Reading Anna Burns novel, Milkman is like encountering all the hopes dreams and fears you have at seven, eight, nine and ten formulated by your big, eighteen year old sister under the perpetual shadow of pieties, punishment and violence. It’s gripping and liberating, creating a sense of care, of love, of strategy and affirmation.
A classic work in fiction that compares to Ralph Ellison’s account of Faulkner’s work (I’d look at Faulkner’s Sound and Fury and Light In August) because it’s not the preoccupation with the troubles that you’re left with but the whole sense of people fully drawn but rubbed out by the system of work, life and culture they have adapted to.
So they’re full but pencilled in without names, not fully realised because they’re disenfranchised.
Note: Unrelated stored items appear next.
Learned estimates of DFT results for real and hypothetical materials.

Ca<sub>3</sub>GeIn<sub>3</sub>Mg<sub>6</sub>Sn in P6<sub>3</sub>
functional: ML-r²SCAN
bulk modulus: 43 GPa

SSiY in P31m, neutral S monovacancy, S-rich
functional: ML-r²SCAN
formation energy: 4.2 eV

Ireland is at once a place of boundaries and no boundaries: fixed and fluid: Anna Burns divines the flow of things under everyone’s feet; a flow, a process but a sense of uncertainty, of shifting, moving ground, so you get the sense of energy, energies, drained, draining away, energy that is metered, controlled and contained.
The writing leaves space for sounds and images, so you can fill the space. Remember this is just a novel.
To me I thought of a couple of powerful images from the film of Heart of Darkness, or the Ipcress file where the film opens to sound of the state (helicopter) and hallucinogenic rhythms, or the sounds of torture (brainwashing). Like Heart of Darkness, middle sister has the role of Harlequin: war is an internal and external nightmare and the art is in keeping the balance, the lid on.
But remember this is a novel, so the writer is there and not there.
It’s when a piece of work of any kind opens up a space that noone knew was there before that you can say makes you want to know about the people, to look again at the taken for granted: see in the detail how things became like that. Not only that: wanting to help change them.
When you’re in you’re part of an aspiration to see, to travel, to understand, to resolve. Your relation with this novel means you’re creating, manufacturing something missing: a dialectical speculation on how are we, who are we, how did we get here?
Anna Burns Milkman can only stop to wonder, to ask about how life could go on, how life is stopped, how light shines because the preparation, the care, the time has been taken to understand, detail, re-present the whole canvas, the whole theatre from myriad perspectives. Like Faulkner who “used the south to seek out human nature, so we turn to him for that continuity of moral purpose which made for the greatness of our classics.” Ralph Ellison
It’s art, an art that shows how individuals like wee sisters, middle sister, third brother, nearly boyfriend, Chef, Ma, Da and Real Milkman, Nuclear Boy, Tablets Girl, grow up and away and are cut down, contained: swaying, blooms, weeds, wildflowers, the juxtaposition of interiors and exteriors giving the sense of the connection between witnessing, surveillance life questioning, always questioning what is inside/what is outside. Half choked, half dead, yet getting on with it: whatever it is and it’s as if the biggest secret is that they all want to live.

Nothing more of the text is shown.